Assumption has been given a bad rap. I know, I know. It's true that I shouldn't assume that I understand another person's experience if I haven't lived it. I agree, though I may be able to understand some of the feelings or bodily reactions if I have experienced something similar. I know that I can never understand the lived experience of being, for example, a Deaf person in this country (I am hearing), or a person of color (I am white), or a Wheelie ([can I use that term, Bug?] I am a walkie), and so on.
But it is also true that assumptions can be positive experiences. The writing retreat at Rockaway Beach, which ended one week ago, was proof of positive assumption.
It has been hard to put what I felt into words, in person, when I've tried to explain it to a couple of people. Some success and mostly people "got" what I was trying to say. I'm going to try to put the words down here, as well.
But there was an atmosphere of assumption:
- that each of us are authors;
- that each of us hae a project we were working on or towards;
- that each of our projects are worthy of publication;
- that each of us are or can be published authors;
- that each of us would find our own process about how we needed to take care of ourselves and our writing during the week;
- that each of us would write and process and take breaks, sleep and eat and be involved in group activities as was appropriate.
|When the cook was away for a night, we went out for dinner!|
That each of us are skilled writers of equal value and importance and writing ties us together was in the air for the entire week. There was no doubt that we were authors and we were writing.

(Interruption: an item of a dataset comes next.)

Simulation summary

With r2SCAN, we obtain for Co4 Pd1(11-20) surface [R-3m] (8.9 Å thick film) a γ_surf of 2.06 J m⁻². Calculations on Cu1 Mg3 Sc4(110) surface [P4/mmm] (6.9 Å thick film) with HSE06 (remark: doubtful: it includes the strain energy of another functional's geometry) yield a γ_surf of 1.20 J m⁻². With PBEsol, we obtain for Ba2 Bi1(100) surface [I4/mmm] (7.8 Å thick film) a γ_surf of 0.47 J m⁻². Calculations on H1 In1 K1 Sb1(11-20) surface [R3m] (9.1 Å thick film) with HISS (remark: doubtful: it includes the strain energy of another functional's geometry) yield a γ_surf of 0.42 J m⁻². With r2SCAN, we obtain for Au3 Ti1 Zn2(110) surface [P4/mmm] (6.5 Å thick film) a γ_surf of 1.16 J m⁻². With r2SCAN, we obtain for the (101) surface of PdAg4Zn5 [P4/mmm] (9.1 Å film) a γ_surf of 1.22 J m⁻². With HSE06, we obtain for Hf1 Sb2(101) surface [I4/mcm] (9.0 Å thick film) (remark: doubtful: it includes the strain energy of another functional's geometry) a γ_surf of 0.75 J m⁻². Calculations on Al1 Ga2 In2 Sb5(100) surface [I-4m2] (4.4 Å thick film) with PET-OMat-S+D3(BJ) (machine-learned potential) yield a γ_surf of 0.54 J m⁻². Calculations on Ba2 Se3(001) surface [P-1] (6.5 Å thick film) with r2SCAN yield a γ_surf of 0.29 J m⁻². With PET-OMAD-S (machine-learned potential), we obtain for Au2 Sb1 Sn2(010) surface [Cmc2_1] (18.8 Å thick film) a γ_surf of 0.54 J m⁻². With LDA, we obtain for Fe1 O1 Pd1 Te1(100) surface [P4/nmm] (7.7 Å thick film) (remark: doubtful: it includes the strain energy of another functional's geometry) a γ_surf of 0.97 J m⁻². Calculations on Br3 K1(11-20) surface [R-3m] (10.6 Å thick film) with r2SCAN yield a γ_surf of 0.09 J m⁻². Calculations on Cu1 Hf4 Zn1(101) surface [P4/mcc] (3.9 Å thick film) with PBEsol yield a γ_surf of 1.96 J m⁻². Calculations on As1 Cu1 Mg1(10-10) surface [P6_3mc] (17.7 Å thick film) with PET-OMat-S (machine-learned potential) yield a γ_surf of 0.97 J m⁻². With PBEsol, we obtain for Ba1 F8 Sn2 V1(010) surface [P-1] (5.5 Å thick film) a γ_surf of 0.19 J m⁻². Calculations on Al4 Ga1 P2 Sb3(010) surface [Cm] (8.3 Å thick film) with HSE06 yield a γ_surf of 0.64 J m⁻².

DFT results

α-cristobalite SiO2(101) with a surface F concentration of 4.9 × 10¹⁴ atoms/cm², etch step (*O)3SiF + ClF3(g) → (*O)2SiF2 + *OClF2 (ClF3 breaking the Si-O back bond), 1.63 nm² supercell by r2SCAN+rVV10 (remark: charges from the smooth valence density) -> total Bader charge of the gas-derived atoms at the transition state -0.20 e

I suspect some people reading this may wonder why that was even a question. Of course. We each went there for a writing retreat. Duh. But it isn't always true when writers or wanna-be-writers come together that there is this total giving over to our author selves as valuable and in a spirit of acceptance that whatever each of us needs to do, she will do it, for herself and her writing. I am grateful to each participant and to Lori Lake. The success of a retreat like this has to have a good facilitator, a good leader, who sets the tone and expectations.
Lori made each of us feel comfortable in our author selves. She made time for each of us individually, before and during and even after the retreat. She led discussions in the evenings, shared resources, was a positive presence throughout the week.
Luca did an amazing job of meeting a myriad of dietary needs and preferences, with delicious and healthy meals. With making sure there was a variety of options for our make-our-own breakfast needs, which happened from the time the first person got up around 6am until the last of us got up around 10am. She also led us in a couple of collage nights, designed specifically for our retreat. Again, Luca was another great leader in the assumption that each of us would participate or not in the collage nights, as we needed to do for our author selves that week.
It was a week of being present. Of writing. Of knowing that I was in the right place and with the right people. Affirmative assumption can be a very good thing.